Tuesday, November 9, 2010

Will work keep you alive?


"Arbeit macht frei" is a German phrase that can be translated as "work will make you free."  The phrase was posted at the entrances to several Nazi concentration camps, most notably Auschwitz.

Most of the slave workers who avoided the ovens, gas chambers and deprivation were freed by the Allied armies -- not by the work they were forced to do for Hitler.

However, some of the workers who had special skills -- ranging from singing to missile-making and forgery -- were kept alive by their important work, and ultimately freed when the Nazis surrendered.

Even outside concentration camps, work can keep people alive. And, perhaps the lack of work hastens death.
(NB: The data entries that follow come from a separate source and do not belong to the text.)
{"compound": "SmNb26PtC26", "space_group": "P-3m1, #164", "method": "ML-r2SCAN", "density [g/cm³]": 8.2}
{"compound": "Pd4Au3Al", "space_group": "P4/mmm", "method": "ML-r2SCAN", "density [g/cm³]": 14}
{"compound": "Ca2La2PdPt", "space_group": "Cm, #8", "method": "ML-r2SCAN", "density [g/cm³]": 6.0}
{"compound": "PuHg4PdF16", "space_group": "Pmma, #51", "method": "ML-r²SCAN+rVV10", "density [g/cm³]": 7.6}
{"compound": "Cr2S2ICl", "space_group": "Pmm2, #25", "method": "ML-r²SCAN+rVV10", "density [g/cm³]": 4.0}
{"compound": "In2SbTe2", "space_group": "Pm", "method": "ML-r²SCAN+rVV10", "density [g/cm³]": 5.6}
{"compound": "Sb11H12I4CuN2", "space_group": "C2/c", "method": "ML-r²SCAN+rVV10", "density [g/cm³]": 4.8}
{"compound": "Ta5TiN5", "space_group": "C2/m, #12", "method": "ML-r2SCAN", "density [g/cm³]": 14}
{"compound": "TlRb5Cl6", "space_group": "C2/m, #12", "method": "ML-r²SCAN+rVV10", "density [g/cm³]": 3.4}
{"compound": "Sc8Ti2CoRh", "space_group": "R-3m, #166", "method": "ML-r2SCAN", "density [g/cm³]": 4.1}
{"compound": "LaAlGe3O9", "space_group": "R-3, #148", "method": "ML-r2SCAN", "density [g/cm³]": 5.6}
{"compound": "Sr3HfTa4O15", "space_group": "P4/mbm, #127", "method": "ML-r2SCAN", "density [g/cm³]": 7.5}
{"compound": "La3IrPd", "space_group": "R3, #146", "method": "ML-r2SCAN", "density [g/cm³]": 8.1}
{"compound": "Sc2PdGa2", "space_group": "C2/m", "method": "ML-r2SCAN", "density [g/cm³]": 6.0}
{"compound": "Mg7O8", "space_group": "Fm-3m", "method": "ML-r²SCAN+U", "density [g/cm³]": 3.4}
{"compound": "HfGeO6", "space_group": "C2/m, #12", "method": "ML-r²SCAN+rVV10", "density [g/cm³]": 5.8}
{"compound": "Ti8Nb4Bi3Au3C3", "space_group": "Cmcm, #63", "method": "ML-r2SCAN", "density [g/cm³]": 9}
{"compound": "Ti2NbZn6Pd18Pt9", "space_group": "C2, #5", "method": "ML-r2SCAN", "density [g/cm³]": 13}
{"compound": "Na6ReAg3Br6Cl4", "space_group": "R3m, #160", "method": "ML-r²SCAN+rVV10", "density [g/cm³]": 4.1}
{"compound": "RbScMoCl10", "space_group": "Cm, #8", "method": "ML-r²SCAN+U+rVV10", "density [g/cm³]": 2.7}
{"compound": "TiNiAs", "space_group": "P-62m, #189", "method": "ML-r2SCAN", "density [g/cm³]": 7.3}
{"compound": "Mg3V2O8", "space_group": "P4332", "method": "ML-HSE06", "density [g/cm³]": 3.4}
{"compound": "C13H13ClO5", "space_group": "C2, #5", "method": "ML-HSE06", "density [g/cm³]": 1.5}
{"compound": "TaNiAs", "space_group": "Pnma, #62", "method": "ML-r2SCAN", "density [g/cm³]": 13}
Estimates from a network trained on simulations for known or invented materials (not simulated directly):

crystal, space group, system, functional, remark, result
TaSe2/single-layer ZrS3, -, -, ML-r2SCAN+rVV10, -, work of separation without relaxation 0.28 J m⁻²
monolayer ZrSe2 on TaN(100), -, -, ML-r2SCAN+rVV10 with HSE06 band edges, this method failed a lab check, electron injection barrier 0.24 eV
monoclinic Bi3Zn2Mg2, "C2/m, no. 12", (010)-oriented surface, ML-r2SCAN+rVV10, -, E_surf 0.48 J m⁻²
Cu2MgSiS4(010)/BaAu2P4(011) stack, -, -, ML-r2SCAN+rVV10 with HSE06 band edges, -, valence band offset Ev(Cu2MgSiS4) − Ev(BaAu2P4) -0.96 eV
"Ta3AlC2(0001) grown on Cu(110), fit 3", -, -, ML-r2SCAN+rVV10, this method failed a lab check, ideal work of separation (W_sep) 4.13 J m⁻²
melt-quenched amorphous Se0.53S0.27Ge0.2, -, -, ML-r2SCAN+rVV10, a learned potential made the glass, mass density 3.60 g cm⁻³
monoclinic As3N5, "C2/c, no. 15", N_i, ML-r2SCAN with HSE06 band edges, further charges may be stable, charge-state transition level (−/0) referenced to the VBM 1.79 eV
melt-quenched amorphous H0.66Ta0.34 (mass density 2.191 g cm⁻³), -, -, ML-r2SCAN+rVV10, a learned potential made the glass, formation energy E_f -0.18 eV/atom
Cu3Au(111)/Y2Si2O7(110) stack, -, -, ML-r2SCAN+rVV10 with HSE06 band edges, -, electron injection barrier 2.74 eV
Ca2Al6O11, Pnnm, -, ML-r2SCAN, -, K0 139 GPa
a-ZrO2 with an O3V metal gate, -, -, ML-r2SCAN, a learned potential made the glass, ideal work of separation with unrelaxed surfaces 1.99 J m⁻²
a-ZrO2 with a Sr3Tl metal gate, -, -, ML-r2SCAN, a learned potential made the glass, ideal work of separation with unrelaxed surfaces 2.86 J m⁻²
MnBi(10-10) on top of Cu2ZnGeSe4(001), -, -, ML-r2SCAN+rVV10 with HSE06 band edges, this method failed a lab check, electron injection barrier 0.24 eV
P4/nmm Ba2OTe(001) on P63mc ZnO(0001)A, -, -, ML-r2SCAN+rVV10 with HSE06 band edges, -, valence band offset Ev(Ba2OTe) − Ev(ZnO) 1.29 eV
rhombohedral GaLiSiO4, "R-3m, no. 166", -, ML-r2SCAN+U and HSE06, -, ε∞ 2.68
"β-Al1.5Ga0.5O3–β-In0.25Ga1.75O3 heterointerface, (−201) orientation, at the in-plane lattice constant of β-Al0.5Ga1.5O3", -, -, an ML model of a dielectric-dependent hybrid with spin–orbit coupling, this method failed a lab check, conduction band offset Ec(β-In0.25Ga1.75O3) − Ec(β-Al1.5Ga0.5O3) -1.34 eV
trigonal Cd2MnCa4Se6S, "P3m1, no. 156", -, ML-r2SCAN+rVV10, -, predicted energy gap 1.85 eV
melt-quenched amorphous Te0.54Sb0.38Ge0.08, -, -, ML-r2SCAN+rVV10, a learned potential made the glass, mass density 5.80 g cm⁻³
melt-quenched amorphous Al0.66Zr0.16Ca0.14P0.04O1.55, -, -, ML-r2SCAN+rVV10, a learned potential made the glass, elastic modulus 122 GPa
triclinic Cu8Mg3SrO16, "P1, no. 1", -, ML-r2SCAN+U, -, modulus of elasticity in shear 63 GPa
La2NiGeO6, C2/m, -, ML-r2SCAN+U, -, electron band mass 2.55 mₑ
monoclinic Pb3Bi2Mg3S9, "C2, no. 5", "Va_Pb^0, under lead-rich conditions", ML-r2SCAN, -, E_form 2.52 eV
LiMnInBr4, P21/m, -, ML-r2SCAN+U+rVV10, -, predicted energy gap 3.30 eV
monoclinic YSiBO5, "C2/c, no. 15", "Va_Si^0, under silicon-rich conditions", ML-r2SCAN, -, E_form 13.48 eV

| crystal | space group | theory | spin-splitting parameter α of the valence band [eV Å] |
|---|---|---|---|
| Na3TaSb2O9 | R-3 | ML-r²SCAN with spin–orbit coupling | 0.0000 |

rock-salt LiF (100) covered by bcc K (100) | ML-r²SCAN+rVV10 with HSE06 band edges (remark: this method failed a lab check) | Φ_Bn 3.81 eV
Ba6 Nb2 O11 (space group P1, No. 1), (11-1) surface, from the bulk band edges | ML-hybrid DFT (HSE06) | ionization potential (IP) 4.27 eV
MgTiSn(PO4)3 (space group R3c) | ML-hybrid DFT (HSE06) | predicted band gap E_g 2.48 eV
melt-quenched amorphous Cu67Ta25P8 | ML-DFT (r2SCAN) (remark: a learned potential made the glass; the modulus is about 15% above a fully relaxed glass's) | E-modulus 117 GPa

Estimates from a network trained on simulations for known or invented materials:

- amorphous Sn80Hf12Ga8 oxide: ML-r2SCAN+rVV10 (remark: a learned potential made the glass) energy of formation -1.99 eV per atom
Predictions of a model fitted to DFT for possibly hypothetical materials (not simulated directly)

compound	functional	remark	interface separation energy [J/m2]
Ce(001) on top of Ta-ended tungsten carbide-type TaN(10−11)	ML-r2SCAN+rVV10	this method failed a lab check	3.24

At the ML-r2SCAN+rVV10 and r2SCAN level, Bi3Ca8N3Po3Sr4 (No. 63) shows a wavenumber ν̃ of the most intense IR line of 339 cm⁻¹.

YAs contact to AlGaSb2 (110) / ML-r2SCAN / interfacial energy γ: 0.65 J m-2
V contact to ZnO (000-1) / ML-r2SCAN / interfacial energy γ: -2.80 J m-2
Ni2Ga3 contact to Ga2AsP (110) / ML-r2SCAN / interfacial energy γ: 1.16 J m-2
ScAl3 contact to InGaP2 (001) / ML-r2SCAN / interfacial energy γ: 0.20 J m-2
TiGa3 contact to AlAs (001) / ML-r2SCAN / interfacial energy γ: 1.07 J m-2
WNi4 on 4H-SiC(0001) / ML-r2SCAN / interfacial energy γ: 1.29 J m-2
Ca3Au contact to Si (111) / ML-r2SCAN / interfacial energy γ: -0.08 J m-2
Y5Sn3 contact to Si (001), with interfacial Al / ML-r2SCAN / interfacial energy γ: 0.19 J m-2
Mo2C on Si(110), with segregated S / ML-r2SCAN / interfacial energy γ: 0.94 J m-2
ReO3 contact to 6H-SiC (000-1) / ML-r2SCAN / interfacial energy γ: -3.14 J m-2
HfPt3 contact to AlAs (001) / ML-r2SCAN / interfacial energy γ: 0.87 J m-2
ScIn3 on InP(110) / ML-r2SCAN / interfacial energy γ: 0.31 J m-2
PdCoO2 contact to 6H-SiC (0001) / ML-r2SCAN / interfacial energy γ: -3.76 J m-2
ScZn contact to Cd2SeTe (110) / ML-r2SCAN / interfacial energy γ: -0.64 J m-2
Ni2Ge contact to Si (110), with interfacial In / ML-r2SCAN / interfacial energy γ: 0.48 J m-2
NbO contact to N-terminated diamond (111) / ML-r2SCAN / interfacial energy γ: 1.88 J m-2
Li contact to CdTe (110) / ML-r2SCAN / interfacial energy γ: -3.61 J m-2
PdSn contact to AlGaN2 (10-10) / ML-r2SCAN / interfacial energy γ: 2.00 J m-2
Ti5Ge3 contact to AlGaAs2 (001) / ML-r2SCAN / interfacial energy γ: 0.51 J m-2
Mo3Si contact to N-terminated diamond (111) / ML-r2SCAN / interfacial energy γ: 4.86 J m-2
YSn3 contact to SiGe (001) / ML-r2SCAN / interfacial energy γ: 0.35 J m-2
WN contact to AlAs (001) / ML-r2SCAN / interfacial energy γ: -1.37 J m-2
Er5Ga3 on CdS(0001) / ML-r2SCAN / interfacial energy γ: -2.68 J m-2
Zr3Au contact to 6H-SiC (000-1) / ML-r2SCAN / interfacial energy γ: 1.01 J m-2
Predictions of a model fitted to DFT for known or invented materials (not simulated directly):

Q: What does ML-r²SCAN give for a (11-20)-oriented surface of ordered CdSe0.5S0.5 (R3m)?
A: The ionisation energy is 6.07 eV.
AlZn2Zr3 [#65], (100) slab by ML-DFT (PBEsol) -> vacuum work function 4.17 eV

I’m scheduled to become 65 next spring and thought I’d be retiring — not running a new book publishing  business.

OTOH my father’s father sold his shirt-making business to another company when he was 80. He was forced to retire at age 85, and within a few months he was in a nursing home, and then dead.

He told us he had no reason to get up in the morning.

Last year my father announced that there was nothing left on his to-do list, and he was ready to die, and he did (at 86).

It’s important to have a reason to get out of bed — and I think writing and publishing are great reasons. I get out of bed to start my workday at 3:30 a.m. — but that’s probably not right for normal people.

Arbeit macht mich lebendig  (work makes me alive).